Robin Ventura is often criticized for being too laid-back and lacking in fire. Alas, Rule 7.13 -- aka, the Buster Posey rule, or the home-plate collision rule -- is enough to send even the world's calmest man into a fit of rage.
On Wednesday, the Sox were screwed by the aforementioned Rule 7.13, and Ventura stormed out of the dugout to put on perhaps the finest dirt-kicking exhibition we've seen by a manager this season. In fact, it was one of the better manager tirades we've seen in quite some time. In my book, Ventura's anger and frustration were justified.
The Sox were leading the San Francisco Giants 1-0 in the bottom of the seventh inning. San Francisco had runners on first and third with one out when Giants' second baseman Joe Panik hit a squibber to Chicago first baseman Jose Abreu, who charged the grounder and threw to home plate in plenty of time to get San Francisco's Gregor Blanco, who was trying to score from third.
I'd say Blanco was still 20 feet up the line when Sox catcher Tyler Flowers received the throw. He waited for Blanco to arrive and tagged him for the second out of the inning.
After about a six- or seven-minute review, which is an absurd length of time, umpires ruled Flowers had violated Rule 7.13 by planting his foot in front of home plate before he had possession of the ball.
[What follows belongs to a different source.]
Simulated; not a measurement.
{"formula": "Ce(SO4)(OH)", "space_group": "P2_1/c", "property": "magnetic ground state among collinear orders", "method": {"name": "r²SCAN+U (U = 1 eV on Ce)", "program": "dft", "known_error": "On oxides and halides of Ce and uranium we have tested it on only two measured magnets, which are too few to give its error."}, "notes": ["The moments are spins alone, and a site's is that within a sphere whose radius is about 0.4 of its atom's shortest bond.", "The electrons with a U may settle in several states, and this is the lowest that a search found in this cell. The moment on Ce is the spin alone, without the orbital moment, which opposes the spin and is usually larger.", "In our tests on UO₂, CeO₂ and CeF₃, the gap in r²SCAN+U was about 1 to 3 eV too narrow (against the measured gaps in Chen and Kaltsoyannis, J. Phys. Chem. C 126, 11426, 2022; Lukens et al., Chemical Science, 2023; and Itoh et al., Journal of Luminescence, 2009)."], "caution": "Some of these results are doubtful; see the notes after them.", "values": {"magnetic_order": "ferromagnetic", "kind_of_order_is_decided_in_this_method": false, "net_moment_μB_per_formula_unit": 1.0, "magnetisation_T": 0.12, "site_moments_μB": {"Ce": 0.95}, "list_of_orders": [{"order": "spins opposed in none of the Ce–Ce pairs at 3.72 Å, all at 3.96 Å and none at 4.37 Å", "energy_meV_per_magnetic_atom": -0.2}, {"order": "spins opposed in none of the Ce–Ce pairs at 3.72 Å, all at 3.96 Å and all at 4.37 Å", "energy_meV_per_magnetic_atom": -0.2}, {"order": "spins opposed in all of the Ce–Ce pairs at 3.72 Å, none at 3.96 Å and none at 4.37 Å", "energy_meV_per_magnetic_atom": 0.0}, {"order": "parallel spins", "energy_meV_per_magnetic_atom": 0}]}, "structure": {"cell": {"a": 4.541, "b": 12.606, "c": 7.099, "beta": 111.41}, "sites": [["Ce", "4e", 0.1612, 0.0672, 0.3045], ["H", "4e", 0.2063, 0.6544, 0.9681], ["S", "4e", 0.4024, 0.144, 0.885], ["O", "4e", 0.1993, 0.0684, 0.9478], ["O", "4e", 0.2249, 0.2429, 0.8147], ["O", "4e", 0.2328, 0.5866, 0.0373], ["O", "4e", 0.3072, 0.6652, 0.4422], ["O", "4e", 0.4691, 0.0949, 0.7157]], "relaxed_in": "r²SCAN+U (U = 1 eV on Ce)", "starting_structure": "a measured one from the Crystallography Open Database"}, "ground_state": {"method": "r²SCAN+U", "program": "dft", "energy_above_hull_meV_per_atom": 0}, "notes_on_the_results": {"notes": ["By their coarse meshes of k-points, the list's energies can be several meV off.", "The lowest orders that were compared lie within 1 meV per magnetic atom of each other, so in this method the crystal would order only below about 10 K, if at all, unless other pairs of spins couple more strongly.", "The magnetic order is undecided, since the lowest states are too close to rank with confidence. One of them has opposed spins and no net moment, and the values are for another.", "This is the lowest state found from 15 collinear starts. The list's distances and energies, per Ce, are from rougher runs with fewer k-points, on the structure relaxed from parallel spins. With the full k-points, and relaxed only where that promised a gain, the best other state lies within 0.1 meV per Ce of it. In the rougher runs, an opposed order at 0.0 meV per Ce has a gap in r²SCAN+U that is 0.06 eV wider than parallel spins'. The list leaves out further states, from 0.0 up."]}}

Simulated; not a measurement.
{"series": "W in elemental metals, on the host's site", "what_changes": "the host", "about": "These values are gathered from the members' own records, and the series may have further members that aren't given here. A pair of members is compared in the methods that have both. The methods disagree on it if two put it in opposite orders, each by more than any stated margin, and it's otherwise too close to tell if one is within that margin. Signs are counted likewise. A percentage is null where the mean size is within the margin. Agreement between methods doesn't show that they're right.", "quantities": [{"quantity": "the solution energy from the guest's element, with the replaced atom going to its own pure element, in eV", "methods_and_checks": [{"for": ["Ti", "Cu", "Zr", "Nb", "Mo", "Ru", "Rh", "Hf", "Ta", "Re", "Os", "Ir"], "about": "Calculated in the DFT code at 0 K, at r²SCAN's structures, which began from a learned potential's search. The other methods are single points. These solution energies haven't been checked against measurements."}, {"for": ["V", "Co", "fcc Co", "Ni", "Pt"], "about": "The other methods are single points. These solution energies haven't been checked against measurements."}], "members": [{"member": "Ti", "r²SCAN": 0.82, "PBEsol": 0.74, "RPBE": 0.75, "optB86b-vdW": 0.69}, {"member": "V"}, {"member": "Co"}, {"member": "fcc Co"}, {"member": "Ni"}, {"member": "Cu", "r²SCAN": 2.23, "PBEsol": 2.11, "RPBE": 2.15, "optB86b-vdW": 2.1}, {"member": "Zr", "r²SCAN": 1.58, "PBEsol": 1.41, "RPBE": 1.42, "optB86b-vdW": 1.36}, {"member": "Nb", "r²SCAN": -0.04, "PBEsol": -0.07, "RPBE": -0.05, "optB86b-vdW": -0.08}, {"member": "Mo", "r²SCAN": 0.0, "PBEsol": -0.01, "RPBE": -0.01, "optB86b-vdW": -0.01}, {"member": "Ru", "r²SCAN": -0.25, "PBEsol": -0.28, "RPBE": -0.27, "optB86b-vdW": -0.28}, {"member": "Rh", "r²SCAN": -1.12, "PBEsol": -1.1, "RPBE": -1.07, "optB86b-vdW": -1.11}, {"member": "Hf", "r²SCAN": 1.43, "PBEsol": 1.34, "RPBE": 1.34, "optB86b-vdW": 1.29}, {"member": "Ta", "r²SCAN": -0.2, "PBEsol": -0.17, "RPBE": -0.17, "optB86b-vdW": -0.17}, {"member": "Re", "r²SCAN": 0.62, "PBEsol": 0.52, "RPBE": 0.51, "optB86b-vdW": 0.49}, {"member": "Os", "r²SCAN": -0.31, "PBEsol": -0.32, "RPBE": -0.32, "optB86b-vdW": -0.36}, {"member": "Ir", "r²SCAN": -1.3, "PBEsol": -1.33, "RPBE": -1.26, "optB86b-vdW": -1.3}, {"member": "Pt"}]}, {"quantity": "the migration barrier of the guest and a vacancy as a pair, along the easiest direction, in eV", "methods_and_checks": [{"for": ["Ti", "Cu", "Zr", "Nb", "Mo", "Ru", "Rh", "Hf", "Ta", "Re", "Os", "Ir"], "about": "Calculated in the DFT code at 0 K, at r²SCAN's structures, which began from a learned potential's search. The other methods are single points. In metals, solutes' activation energies by vacancies were on average 6% off the measured ones, and their differences 74%. That misses our mark for the differences."}, {"for": ["V", "Co", "fcc Co", "Ni", "Pt"], "about": "The other methods are single points. In metals, solutes' activation energies by vacancies were on average 6% off the measured ones, and their differences 74%. That misses our mark for the differences."}], "members": [{"member": "Ti", "note": "Its own record lists a doubt.", "r²SCAN": 0.61, "PBEsol": 0.55, "RPBE": 0.6, "optB86b-vdW": 0.55}, {"member": "V"}, {"member": "Co"}, {"member": "fcc Co"}, {"member": "Ni"}, {"member": "Cu", "r²SCAN": 1.15, "PBEsol": 1.13, "RPBE": 1.11, "optB86b-vdW": 1.08}, {"member": "Zr", "r²SCAN": 0.89, "PBEsol": 0.79, "RPBE": 0.81, "optB86b-vdW": 0.77}, {"member": "Nb", "r²SCAN": 1.47, "PBEsol": 1.41, "RPBE": 1.35, "optB86b-vdW": 1.38}, {"member": "Mo", "r²SCAN": 1.64, "PBEsol": 1.47, "RPBE": 1.44, "optB86b-vdW": 1.42}, {"member": "Ru", "r²SCAN": 2.34, "PBEsol": 2.42, "RPBE": 2.14, "optB86b-vdW": 2.28}, {"member": "Rh", "r²SCAN": 2.27, "PBEsol": 2.29, "RPBE": 2.1, "optB86b-vdW": 2.2}, {"member": "Hf", "r²SCAN": 0.93, "PBEsol": 0.85, "RPBE": 0.86, "optB86b-vdW": 0.83}, {"member": "Ta", "r²SCAN": 1.52, "PBEsol": 1.52, "RPBE": 1.39, "optB86b-vdW": 1.48}, {"member": "Re", "r²SCAN": 1.67, "PBEsol": 1.77, "RPBE": 1.61, "optB86b-vdW": 1.72}, {"member": "Os", "r²SCAN": 3.26, "PBEsol": 3.28, "RPBE": 3.01, "optB86b-vdW": 3.1}, {"member": "Ir", "r²SCAN": 3.09, "PBEsol": 3.13, "RPBE": 2.89, "optB86b-vdW": 3.0}, {"member": "Pt"}]}, {"quantity": "the activation energy with equilibrium vacancies, in eV", "methods_and_checks": [{"for": ["Ti", "Cu", "Zr", "Nb", "Mo", "Ru", "Rh", "Hf", "Ta", "Re", "Os", "Ir"], "about": "Calculated in the DFT code at 0 K, at r²SCAN's structures, which began from a learned potential's search. The other methods are single points. In metals, solutes' activation energies by vacancies were on average 6% off the measured ones, and their differences 74%. That misses our mark for the differences."}, {"for": ["V", "Co", "fcc Co", "Ni", "Pt"], "about": "The other methods are single points. In metals, solutes' activation energies by vacancies were on average 6% off the measured ones, and their differences 74%. That misses our mark for the differences."}], "members": [{"member": "Ti", "note": "Its own record lists a doubt.", "r²SCAN": 2.81, "PBEsol": 2.65, "RPBE": 2.58, "optB86b-vdW": 2.61}, {"member": "V"}, {"member": "Co"}, {"member": "fcc Co"}, {"member": "Ni"}, {"member": "Cu", "r²SCAN": 2.26, "PBEsol": 2.33, "RPBE": 2.05, "optB86b-vdW": 2.18}, {"member": "Zr", "r²SCAN": 2.98, "PBEsol": 2.79, "RPBE": 2.69, "optB86b-vdW": 2.76}, {"member": "Nb", "r²SCAN": 4.17, "PBEsol": 4.2, "RPBE": 3.88, "optB86b-vdW": 4.1}, {"member": "Mo", "r²SCAN": 4.75, "PBEsol": 4.45, "RPBE": 4.23, "optB86b-vdW": 4.32}, {"member": "Ru", "r²SCAN": 5.15, "PBEsol": 5.45, "RPBE": 4.78, "optB86b-vdW": 5.2}, {"member": "Rh", "r²SCAN": 4.18, "PBEsol": 4.5, "RPBE": 3.89, "optB86b-vdW": 4.29}, {"member": "Hf", "r²SCAN": 3.27, "PBEsol": 3.07, "RPBE": 2.95, "optB86b-vdW": 3.02}, {"member": "Ta", "r²SCAN": 4.59, "PBEsol": 4.69, "RPBE": 4.24, "optB86b-vdW": 4.57}, {"member": "Re", "r²SCAN": 4.81, "PBEsol": 5.16, "RPBE": 4.65, "optB86b-vdW": 4.96}, {"member": "Os", "r²SCAN": 6.5, "PBEsol": 6.74, "RPBE": 6.07, "optB86b-vdW": 6.41}, {"member": "Ir", "r²SCAN": 4.85, "PBEsol": 5.11, "RPBE": 4.45, "optB86b-vdW": 4.85}, {"member": "Pt"}]}, {"quantity": "the binding energy of the lowest pair of the guest and a vacancy, positive where they attract, in eV", "methods_and_checks": [{"for": ["Ti", "Cu", "Zr", "Nb", "Mo", "Ru", "Rh", "Hf", "Ta", "Re", "Os", "Ir"], "about": "Calculated in the DFT code at 0 K, at r²SCAN's structures, which began from a learned potential's search. The other methods are single points. In metals, solutes' activation energies by vacancies were on average 6% off the measured ones, and their differences 74%. That misses our mark for the differences."}, {"for": ["V", "Co", "fcc Co", "Ni", "Pt"], "about": "The other methods are single points. In metals, solutes' activation energies by vacancies were on average 6% off the measured ones, and their differences 74%. That misses our mark for the differences."}], "members": [{"member": "Ti", "note": "Its own record lists a doubt.", "r²SCAN": 0.15, "PBEsol": 0.11, "RPBE": 0.11, "optB86b-vdW": 0.12}, {"member": "V"}, {"member": "Co"}, {"member": "fcc Co"}, {"member": "Ni"}, {"member": "Cu", "r²SCAN": 0.05, "PBEsol": 0.06, "RPBE": 0.03, "optB86b-vdW": 0.04}, {"member": "Zr", "r²SCAN": 0.2, "PBEsol": 0.18, "RPBE": 0.17, "optB86b-vdW": 0.17}, {"member": "Nb", "r²SCAN": 0.09, "PBEsol": 0.07, "RPBE": 0.08, "optB86b-vdW": 0.08}, {"member": "Mo", "r²SCAN": 0.0, "PBEsol": 0.0, "RPBE": 0.0, "optB86b-vdW": 0.0}, {"member": "Ru", "r²SCAN": 0.01, "PBEsol": 0.01, "RPBE": 0.01, "optB86b-vdW": 0.01}, {"member": "Rh", "r²SCAN": -0.06, "PBEsol": -0.04, "RPBE": -0.03, "optB86b-vdW": -0.04}, {"member": "Hf", "r²SCAN": 0.18, "PBEsol": 0.13, "RPBE": 0.16, "optB86b-vdW": 0.13}, {"member": "Ta", "r²SCAN": 0.1, "PBEsol": 0.1, "RPBE": 0.1, "optB86b-vdW": 0.1}, {"member": "Re", "r²SCAN": 0.11, "PBEsol": 0.11, "RPBE": 0.1, "optB86b-vdW": 0.09}, {"member": "Os", "r²SCAN": 0.03, "PBEsol": 0.02, "RPBE": 0.01, "optB86b-vdW": 0.0}, {"member": "Ir", "r²SCAN": -0.1, "PBEsol": -0.14, "RPBE": -0.08, "optB86b-vdW": -0.09}, {"member": "Pt"}]}]}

I'm not going to bother dissecting whether this was the correct interpretation of the rule. It probably was, but who cares? It's a dumb rule. It defies common sense that a runner can be called safe after being thrown out by 20 feet on the basis of where a catcher's foot was when he caught the ball.
Moreover, why the hell did it take so long to finish the review? It should not take any longer than two minutes to determine whether an improper call has been made. The call on the field should stand automatically if the process takes any longer than that. It's asinine to have the game stopped for that long. But I digress.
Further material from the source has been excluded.